There has been a significant shift in the distribution of Bitcoin supply since the beginning of the year. While the distribution of Bitcoin holdings is a regular occurrence and follows market cycles, the launch of spot Bitcoin ETFs in the U.S. seems to have spearheaded these changes.
It’s important to understand the supply distribution across different Bitcoin holding cohorts. It offers insights into market sentiment, potential liquidity shifts, and the balance between retail and institutional participation. Large movements in holdings can indicate institutional activity, strategic accumulation, or redistribution of assets in response to market developments. Tracking these changes can show early signals of broader market trends, shifts in investor behavior, and potential price movements.
Addresses holding between 10,000 and 100,000 BTC experienced the largest increase in balance, up by 2.97% Year-To-Date (YTD), while those with balances between 1,000 and 10,000 BTC saw their balance increase by 2.89% YTD.
Graph showing the supply held by addresses with a balance between 1k and 10k BTC (pink) and addresses with a balance between 10k and 100k BTC (blue) in 2024 (Source: Glassnode)
Conversely, addresses holding between 100 and 1,000 BTC recorded the largest drop, decreasing by -3.32%.
Graph showing the supply of Bitcoin held by addresses with balances ranging from 1 to 10 BTC (orange), 10 to 100 BTC (green), and 100 to 1K BTC (purple) in 2024 (Source: Glassnode)
The observed increase in Bitcoin holdings among addresses with large balances (1,000 to 10,000 BTC and 10,000 to 100,000 BTC) contrasts with the decrease among smaller balance addresses (100 to 1,000 BTC). The significant uptick in holdings among the largest cohorts indicates institutional accumulation and strategic behavior by large investors. This could be driven by the legitimization and increased accessibility of Bitcoin through the launch of spot ETFs, offering a regulated and potentially safer investment avenue for substantial capital inflows.
The growth in balances of large holding addresses could also reflect increased confidence in Bitcoin’s long-term prospects, likely buoyed by the introduction and popularity of spot Bitcoin ETFs. This could indicate market maturation and acceptance within traditional financial systems.

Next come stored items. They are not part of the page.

Ni 5.628 5.336 14.597
Si 4.097 8.745 14.627
Ni 0.025 15.733 14.623
Si 2.176 0.909 14.686
Si 4.104 3.619 14.781
Ni 2.248 4.618 16.074
Ni 2.57 7.908 16.111
Ni 3.484 10.398 16.14
Si 5.033 12.114 16.131
Ni 2.872 12.967 16.089
Ni 3.512 15.51 16.069
Si 5.05 1.567 16.211
Si 1.22 9.756 16.234
Si 1.209 14.533 16.239
Ni 2.976 2.319 16.31
Si 3.993 6.113 16.301
Si 0.765 6.403 16.475
Ni 5.345 10.37 17.897
Ni 5.133 14.254 17.958
Al 3.674 4.248 18.144
Al 3.813 8.415 18.137
Al 0.903 4.329 18.175
Ni 2.377 6.332 18.185
Al 0.979 12.341 18.215
Ni 2.342 14.307 18.217
Al 0.883 0.467 18.301
Al 3.689 0.527 18.301
Ni 5.087 6.315 18.321
Al 0.911 8.271 18.319
Ni 2.259 10.277 18.3
Al 3.707 12.217 18.279
Ni 5.161 2.389 18.354
Ni 2.22 2.406 18.562
Ni 5.127 4.374 20.21
Al 0.876 14.225 20.241
Al 3.749 14.224 20.246
Ni 2.298 0.401 20.32
Ni 5.119 0.441 20.34
Ni 2.299 4.386 20.29
Al 0.914 6.334 20.309
Al 3.704 6.33 20.314
Ni 2.344 8.323 20.265
Ni 5.122 8.272 20.306
Al 0.885 10.28 20.267
Al 3.75 10.279 20.255
Ni 5.144 12.248 20.278
Ni 2.315 12.257 20.294
Al 0.862 2.406 20.427
Al 3.716 2.41 20.384
Al 0.888 4.377 22.342
Al 3.723 4.373 22.337
Ni 2.31 6.335 22.347
Al 0.905 8.309 22.33
Al 3.719 8.314 22.343
Ni 5.14 10.274 22.33
Al 3.726 12.25 22.334
Al 0.897 12.254 22.335
Ni 2.31 14.22 22.316
Ni 5.13 14.224 22.326
Al 0.894 0.415 22.363
Al 3.714 0.418 22.362
Ni 2.307 2.396 22.412
Ni 5.124 2.397 22.409
Ni 5.132 6.338 22.363
Ni 2.31 10.285 22.356
Ni 2.308 0.427 24.392
Ni 5.132 0.427 24.392
Al 0.896 2.398 24.392
Al 3.72 2.398 24.392
Ni 2.308 4.369 24.392
Ni 5.132 4.369 24.392
Al 0.896 6.34 24.392
Al 3.72 6.34 24.392
Ni 2.308 8.31 24.392
Ni 5.132 8.31 24.392
Al 0.896 10.281 24.392
Al 3.72 10.281 24.392
Ni 2.308 12.252 24.392
Ni 5.132 12.252 24.392
Al 0.896 14.223 24.392
Al 3.72 14.223 24.392
Al 0.896 0.427 26.439
Al 3.72 0.427 26.439
Ni 2.308 2.398 26.439
Ni 5.132 2.398 26.439
Al 0.896 4.369 26.439
Al 3.72 4.369 26.439
Ni 2.308 6.34 26.439
Ni 5.132 6.34 26.439
Al 0.896 8.31 26.439
Al 3.72 8.31 26.439
Ni 2.308 10.281 26.439
Ni 5.132 10.281 26.439
Al 0.896 12.252 26.439
Al 3.72 12.252 26.439
Ni 2.308 14.223 26.439
Ni 5.132 14.223 26.439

The decline in holdings among addresses with balances between 100 and 1,000 BTC could indicate a move towards diversification and risk management strategies, possibly influenced by the availability of Bitcoin exposure through ETFs. Investors in this cohort may be reallocating assets to balance their portfolios across different asset classes within the more familiar framework of ETFs.

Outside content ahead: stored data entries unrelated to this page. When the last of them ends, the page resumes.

Se -4.654 9.026 10.189
Se -10.24 6.333 11.169
Se -6.516 6.333 11.169
Se -2.793 6.333 11.169
Se 0.93 6.333 11.169
Hf -6.515 3.645 12.156
Hf -2.792 3.645 12.156
Hf 0.931 3.645 12.156
Hf -6.515 9.022 12.156
Se -4.654 2.452 13.754
Se -0.931 2.452 13.754
Se -8.377 4.816 13.786
Se -4.654 4.816 13.786
Se -0.931 4.816 13.786
Se 2.792 4.816 13.786
Se -8.377 7.828 13.754
Se -4.654 7.828 13.754
Se -6.515 3.378 17.029
Se -2.792 3.378 17.029
Se 0.931 3.378 17.029
Se -10.238 6.39 16.997
Se -6.515 6.39 16.997
Se -2.792 6.39 16.997
Se 0.931 6.39 16.997
Se -6.515 8.754 17.029
Hf -0.931 2.184 18.626
Hf -8.377 7.561 18.626
Hf -4.654 7.561 18.626
Hf -0.931 7.561 18.626
Se -8.377 4.875 19.605
Se -4.654 4.875 19.605
Se -0.931 4.875 19.605
Se 2.792 4.875 19.605
Se -2.792 2.185 20.593
Se 0.931 2.185 20.593
Se -6.515 7.561 20.593
Se -2.792 7.561 20.593
Hf -6.515 4.876 21.572
Hf -2.792 4.876 21.572
Hf 0.931 4.876 21.572
Hf -6.515 10.253 21.572
Se -0.931 0.67 23.201
Se -4.654 3.683 23.169
Se -0.931 3.683 23.169
Se -8.377 6.047 23.201
Se -4.654 6.047 23.201
Se -0.931 6.047 23.201
Se -8.377 9.059 23.169
Se -4.654 9.059 23.169
Se -2.792 2.244 26.412
Se 0.931 2.244 26.412
Se -6.515 4.609 26.444
Se -2.792 4.609 26.444
Se 0.931 4.609 26.444
Se -6.515 7.621 26.412
Se -2.792 7.621 26.412
Se -6.515 9.985 26.444
Hf -4.654 3.415 28.042
Hf -0.931 3.415 28.042
Hf -8.377 8.792 28.042
Hf -4.654 8.792 28.042
Se -4.809 6.112 28.934
Se -0.878 6.076 29.031
Se -0.903 0.715 29.084
Se -8.403 6.121 29.074
Se -6.492 3.407 29.978
Se -2.779 3.406 30.01
Se 0.907 3.4 30.041
Se -6.511 8.79 29.998
Hf -2.984 6.07 30.726
Hf 1.011 6.011 31.077
Hf -10.214 6.091 31.138
Hf -6.573 6.143 31.073
Se -1.085 7.091 32.443
Se -0.999 2.075 32.506
Se -8.301 4.739 32.496
Se -4.5 4.857 32.549
Se -4.609 7.313 32.502
Se 2.873 4.599 32.586
Se -8.358 7.477 32.701
Se -0.525 5.014 33.447
O 0.361 5.714 34.808
O -5.457 8.628 34.92
Y -1.157 0.766 35.138
Y -3.47 8.824 35.08
O 0.008 2.795 35.523
O -5.683 5.421 35.653
O -4.458 3.175 35.959
O -10.2 5.899 36.06
O -3.248 6.748 36.143
O 2.384 4.054 36.232
W 1.569 2.272 36.342
W -4.056 4.933 36.298
O -2.198 4.483 36.487
O -7.844 7.073 36.525
Y -0.803 6.359 36.727
Y -6.397 8.993 36.711
O -2.214 1.285 36.988
O -7.807 3.956 37.096
Y -1.29 3.052 37.97
O -4.493 5.125 38.048
Y -6.832 5.689 37.991
O 1.043 2.497 38.058
Y -3.684 7.632 38.446
O -0.266 4.958 38.485
Y 1.913 4.963 38.452
O -5.847 7.605 38.518
O -1.492 7.306 38.647
O -7.102 9.995 38.712
O -1.113 1.376 39.571
O -6.676 4.029 39.605
O -2.364 3.748 39.787
O -7.955 6.421 39.788
Y -4.524 3.699 39.886
Y -10.113 6.379 39.876
Y -1.422 5.679 40.312
Y -7.006 8.368 40.312
O 1.881 3.641 40.447
O -3.703 6.329 40.447
O -4.014 1.974 41.175
O -9.598 4.662 41.175
Y -1.789 2.268 41.434
Y -7.373 4.956 41.434
O -0.433 4.256 41.851
O -6.018 6.945 41.851
O 0.655 1.887 42.064
O -4.93 4.575 42.064
W 1.332 3.709 42.302
W -4.253 6.398 42.302
O 2.007 5.529 42.539
O -3.578 8.217 42.539
O -2.488 5.85 42.753
O -8.073 8.539 42.753
Y -4.856 2.462 43.168
Y -10.44 5.15 43.168
O -2.629 2.752 43.43
O -8.213 5.44 43.43
O 0.783 3.778 44.158
O -4.801 6.466 44.158
Y -1.499 4.425 44.291
Y -7.083 7.114 44.291
O -0.589 6.371 44.83
Y 1.566 6.364 44.77
O -6.173 9.06 44.83
Y -4.019 9.053 44.77
O 0.012 0.683 45.01
O -5.572 3.371 45.01
O -1.4 2.787 45.895
O -6.985 5.475 45.895
Y 0.768 2.482 46.136
Y -4.817 5.171 46.136
O -2.661 5.163 46.076
O -8.245 7.851 46.076
Y -1.752 7.11 46.614
Y -7.336 9.798 46.614
O 1.551 5.071 46.748
O -4.033 7.76 46.748
O -4.344 3.404 47.476
O -9.928 6.093 47.476
Y -2.119 3.698 47.735
Y -7.703 6.386 47.735
O -0.756 5.688 48.095
O -6.34 8.376 48.095
O 0.328 3.315 48.348
O -5.257 6.003 48.348
W 1.004 5.167 48.574
W -4.581 7.855 48.574
O -2.029 1.571 48.89
O -7.613 4.26 48.89
O 2.763 4.596 49.05
O -2.822 7.284 49.05
Y 0.425 1.224 49.489
Y -5.159 3.912 49.489
O -2.967 4.169 49.728
O -8.552 6.857 49.728
O 0.367 5.172 50.389
O -5.217 7.86 50.389
Y -1.912 5.833 50.647
Y -7.496 8.521 50.647
O -4.628 2.4 51.143
O -10.212 5.088 51.143
Y -2.423 2.477 51.228
Y -8.008 5.165 51.228
O -0.159 2.133 51.488
O -5.743 4.821 51.488
O -1.696 4.243 52.225
O -7.281 6.932 52.225
Y 0.44 4.272 52.328
Y -5.144 6.96 52.328
O 2.553 3.908 52.374
O -3.032 6.597 52.374
Y -0.304 0.386 52.794
Y -5.889 3.074 52.794
O 1.34 6.29 52.903
O -4.244 8.978 52.903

Another possible reason why smaller cohorts may have experienced declines in their Bitcoin holdings is profit-taking. Increased market liquidity following the launch of the ETFs has certainly caused short-term and smaller holders to facilitate easier profit-taking. Investors with smaller balances might be more inclined to capitalize on price movements, especially seeing how the ETF introduction led to short-term price increases.